How Long is email Going to Continue Destroying Our Productivity?

Six years I published a short thought piece called “Is email the Killer App – or the App to Kill?).

I suggested there that:

. . . for all its ease of use and low cost, email is clearly a good news/bad news phenomenon. In many respects email creates as many problems as it solves, and it may just be the wrong model for the kind of distributed but collaborative work (and life) that most of us lead today.

[snip]

The more fundamental challenge is that email really works best as a one-time point-to-point communication medium (both one-to-one and one-to-many), while most of our communications (of all kinds) are actually events with a larger stream:  part of an ongoing dialogue with one or more individuals.

I was reminded of those perspectives several times over the past week as I read about Google’s announcement of the new Wave platform – and then watched the demo from the I/O conference (caution:  the full video lasts over 120 minutes, but you can get the essence of the concept, including a very impressive demo of Wave in action, in about 15 minutes).

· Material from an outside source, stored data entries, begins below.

Within DFT-PBEsol, the 4H-SiC(10$\bar{1}$0) surface (#186) (8.0 Å layer with hydrogen surface passivation) is found to have an EA of 2.37 eV.

A vanadium dopant on a niobium site in NbSi$_{2}$ (#151) (substituted fraction x = 1/9) was studied in DFT-PBE, where its mean density of states in a window of roughly ±0.4 eV centred on E$_{F}$ equals 0.344 states/eV per atom.

Within r2SCAN+D3(BJ), NaAlTe2 (Amm2) is found to have a mean density of states in a window of roughly ±0.4 eV centred on E$_{F}$ of 0.337 states/eV per atom.

Within HSE06@PBE, the double perovskite Cs$_{2}$AgInF$_{6}$(110) surface (#225) (6.4 Å thin film) is found to have a computed band gap of 4.46 eV.

An iodine dopant on a tellurium site (I$_{Te}$) (next to 1 Hf and 2 Ta) in HfTaTe$_{4}$ (#10) (with 25% iodine) was studied in DFT (LDA), where its mean density of states in a window of roughly ±0.4 eV centred on E$_{F}$ equals 0.592 states/eV per atom.

the TaIrSi$_{2}$(100) surface (#31) (8.3 Å thin film) was studied in MACE-MPA-0 (machine-learned potential), where its specific surface energy equals 1.42 J/m2.

Within rVV10, a 2D sheet of orthorhombic SnS (#62) (number of layers: 2) is found to have an average nearest-neighbor distance of 2.645 angstrom, a thickness d from the bottommost to the topmost atom of 8.674 angstrom and an average layer spacing d$_{avg}$ of 5.759 angstrom.

the W$_{3}$GeSi$_{5}$(100) surface (#42) (9.1 Å thin film) was studied in DFT-PBE (remark: doubtful: it includes the strain energy of another functional's geometry), where its specific surface energy equals 2.14 J/m2.

Within DFT-r2SCAN, gallium on a lattice site (Ga$_{C}$) in BC8 C (substituted fraction x = 1/32) is found to have a net spin magnetisation per cell of 1 μ_B and a maximum site-projected spin moment of 0.340 μ_B.

Sb substituting for W (site 2 of 2) in NbW2MoSe8 (Pmm2) (1 in 4) was studied in PBE+D3(BJ), where its ΔE$_{sub}$ equals 3.35 eV.

D023 ZrAl$_{3}$ was studied in SCAN, where its mean density of states in a window of roughly ±0.4 eV centred on E$_{F}$ equals 0.254 states/eV per atom.

Within DFT (LDA), LuInScAlO$_{6}$ (#146) (remark: doubtful: it includes the strain energy of another functional's geometry) is found to have a formation energy from the elements of -3.19 eV/atom.

Na$_{3}$Li$_{3}$Cl$_{4}$Br$_{2}$ (#12) was studied in DFT-PBEsol, where its average electron effective mass equals 0.38 m_0.

An iodine dopant on a sulfur site (I$_{S}$) (next to 1 Mo and 2 W) in TaWMo$_{2}$S$_{8}$ (#25) (substituted fraction x = 1/16) was studied in rVV10, where its mean density of states in a window of roughly ±0.4 eV centred on E$_{F}$ equals 0.282 states/eV per atom.

the rutile WO$_{2}$(100) surface (10.0 Å thin film) was studied in DFT-PBE, where its mean density of states in a window of roughly ±0.2 eV centred on E$_{F}$ equals 0.334 states/eV per atom.

Within HSE06@PBE, a 2D sheet of tetradymite-type Bi$_{2}$Se$_{2}$Te (number of layers: 1) is found to have a computed direct band gap of 1.908 eV. Experiment gives bulk Bi2Se2Te (alloy, R-3m) a band gap of 0.25 eV (ARPES at 10-80 K).

Within r2SCAN+D3(BJ), the CuP$_{2}$(110) surface (#14) (7.1 Å thin film) is found to have a vacuum work function of 4.68 eV.

Within optB88-vdW, TiMoN$_{2}$O$_{2}$ (#12) is found to have a computed direct band gap of 1.558 eV.

Within DFT-r2SCAN, a copper dopant on a gold site (Cu$_{Au}$) in PtAu (#187) (substituted fraction x = 1/18) is found to have a ΔE$_{sub}$ of -0.46 eV.

Within DFT-PBEsol, an arsenic dopant on a silicon site (As$_{Si}$) (site 9 of 9) in CSi$_{3}$ (#6) (substituted fraction x = 1/18) is found to have a ΔE$_{sub}$ of 1.31 eV.

The (001) surface of B20 RuGe (P213) (9.7 Å film) was studied in r2SCAN+rVV10, where its vacuum work function equals 4.67 eV.

the NbP(110) surface (#109) (10.6 Å thin film) was studied in PET-OMAD-S (machine-learned potential), where its specific surface energy equals 2.38 J/m2.

Pd substituting for Li in Li2CdMn3O8 (R-3m) (1 in 4) was studied in DFT-PBE (remark: doubtful), where its a equals 5.813 angstrom, its lattice parameter c equals 16.61 angstrom, its average bond length at the dopant site (3 nearest neighbors) equals 2.189 angstrom and its volume change per atom equals 0.893 %.

Fe$_{2}$Co$_{2}$PtNi (#38) was studied in MACE-MPA-0 (machine-learned potential), where its bulk modulus B$_{0}$ equals 184 GPa.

It’s a very impressive new product, and I’m really looking forward to getting my hands on it, as are many of my friends and professional colleagues.

I’m sure it will have its own bugs and learning curve, but I’m excited about the possibilities it suggests. The core idea isn’t new, of course; Wave follows the lead of Lotus Notes and Groove, both invented by Ray Ozzie, now at Microsoft.

The basic difference between those platforms and email was highlighted in the Wave demo and described in my 2003 note:   email is essentially the automation or digitization of snail mail – we send something to someone else. With paper, once your message is gone, the person you sent it to has it instead of you. In the digital world, of course, you automatically retain a copy of the message you sent (in your “Sent” folder of course).

With Wave (and its earlier ancestors), everything resides in a central file that is accessible to anyone (with a proper account and password of course) from wherever they are. Instead of information leaving one location and going to another, it remains in one place where it can be viewed and added to by others.

Other analysts  have already thought and written far more about Wave than I have, or can. I found this posting by Tim O’Reilly particularly insightful:  “What Might Email Look Like if it were Invented Today?” (and I was led to that by my friend Jon Husband’s post on the AppGapp blog:  “Tim O’Reilly Dissects Implications of Google Wave . . .“). And I’m sure there’s lots more good analysis already out there.

But regardless of how seriously you are interested in tech stuff like this, pay attention to Google Wave. I’m convinced it’s going to a full-blown tsunami once it gets out into the marketplace.

We may eventually actaully be able to live without email – and that, imho, would be a good thing.

I’m ready to ride the Wave; are you?